The state is 91.3 percent white, while the country is 72.4 percent white. But these homogeneous demographics helped Barack Obama when he won the 2008 Democratic caucuses. His victory proved to a lot of people — especially African Americans he was courting — that he could attract white votes.
While small, Iowa is traditionally one of a half-dozen battleground states. In November 1996, 2000, 2004 and 2008, the Iowa popular vote closely tracked national preferences. Activists from each party attend caucuses, and they tend to be similar to the activists in their parties around the country. Among Democrats, that means lots of people who are pro-labor and antiwar, and many who are concerned with social justice. For Republicans, it’s social and fiscal conservatives, foreign policy hawks, Second Amendment conservatives and libertarians. The Iowans who show up on caucus night look a lot like the people on the floor of the national conventions.
2.
Retail politics is king in Iowa.
The one-on-one retail politicking that marked earlier campaigns has gone the way of the corner store. The days when a candidate such as George H.W. Bush could bounce around Iowa in a station wagon with a driver, an aide and a reporter are gone. “Retail politicking” now includes messages on Web sites, social media posts and trips to Wal-Mart. Add in TV commercials, and politicking here looks more wholesale than retail.

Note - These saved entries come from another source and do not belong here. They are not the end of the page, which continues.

At the r2SCAN+rVV10 level, Sn1 Te5 in P2/m, No. 10 shows a width of hyperbolic range of 0.00 eV and a mean interband ε2 from 800 to 2500 nm of 49.
According to DFT-r2SCAN, Ga1 Zr5 in Cmmm, No. 65 has a width of hyperbolic range of 0.00 eV and a mean interband ε2 from 800 to 2500 nm of 53.
At the DFT-r2SCAN level, Ni1 Pd1 Zn2 in P4/mmm, No. 123 shows a width of hyperbolic range of 0.00 eV and a mean interband ε2 from 800 to 2500 nm of 17.
According to DFT-r2SCAN, Ge1 Ni5 Sb1 in P4/mmm, No. 123 has a width of hyperbolic range of 0.00 eV and a mean interband ε2 from 800 to 2500 nm of 46.
At the DFT-r2SCAN level, Ca1 Fe4 Si4 Zr1 in P4/mmm, No. 123 shows a width of hyperbolic range of 0.00 eV and a mean interband ε2 from 800 to 2500 nm of 35.
According to DFT-r2SCAN, Mo5 Ni1 Ti6 in Cmmm, No. 65 has a width of hyperbolic range of 0.00 eV and a mean interband ε2 from 800 to 2500 nm of 62.
According to DFT-r2SCAN, C1 N2 Ti3 in Immm, No. 71 has a width of hyperbolic range of 0.00 eV and a mean interband ε2 from 800 to 2500 nm of 11.
At the DFT-r2SCAN level, Al4 Cu15 Sn1 in P4/mmm, No. 123 shows a width of hyperbolic range of 0.00 eV and a mean interband ε2 from 800 to 2500 nm of 15.
According to DFT-r2SCAN, Cr2NiRh5 in I4/mmm has a width of hyperbolic range of 0.00 eV and a mean interband ε2 from 800 to 2500 nm of 52.
According to DFT-r2SCAN, Cu1 Ir1 Mg1 in Imma, No. 74 has a width of hyperbolic range of 0.00 eV and a mean interband ε2 from 800 to 2500 nm of 35.
According to r2SCAN+rVV10, Ca1 Rh1 Y1 in I4mm, No. 107 has a width of hyperbolic range of 0.00 eV and a mean interband ε2 from 800 to 2500 nm of 32.
According to DFT-r2SCAN, La3 Ni7 Ru2 in R-3m, No. 166 has a width of hyperbolic range of 0.00 eV and a mean interband ε2 from 800 to 2500 nm of 60.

Calculated properties

With r2SCAN+rVV10, we obtain for ordered Rb₀.₇₅K₀.₂₅Br (Pm-3m) a K-site V_zz of 0.00 ×10²¹ V/m².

Whenever America starts selecting a president, it’s a big story. Since technology has become cheaper and more portable, large groups of journalists now descend on Iowa and change the nature of the events they cover. Every reporter in Iowa these days has a story of showing up to an event where there were more media folks then caucus-goers. Gone are the days when journalists such as Johnny Apple, David Broder, Jack Germond and Jules Witcover would slip into the kitchen to hear what was happening in the living room.
Just as the heat of an observer’s eyeball through a microscope can change the performance of the specimen below, so, too, has media heat changed retail politics. A candidate’s every word is flashed around the world, critiqued on cable news outlets, blogs and Twitter. No more does a candidate get to munch on lemon bars with a dozen locals to try out messaging and ideas.
3. To win, you need to appeal to right-wing activists.
Ultra-conservatives are an important constituency in the Republican Party, just as left-wing liberals are important to Democrats. But hard-liners are not the whole game in either party. For example, an October Des Moines Register Iowa Poll reported that only 45 percent of likely GOP caucus-goers described themselves as very conservative on social issues. Even among such voters, issues such as jobs and the economy are often more important than abortion and same-sex marriage.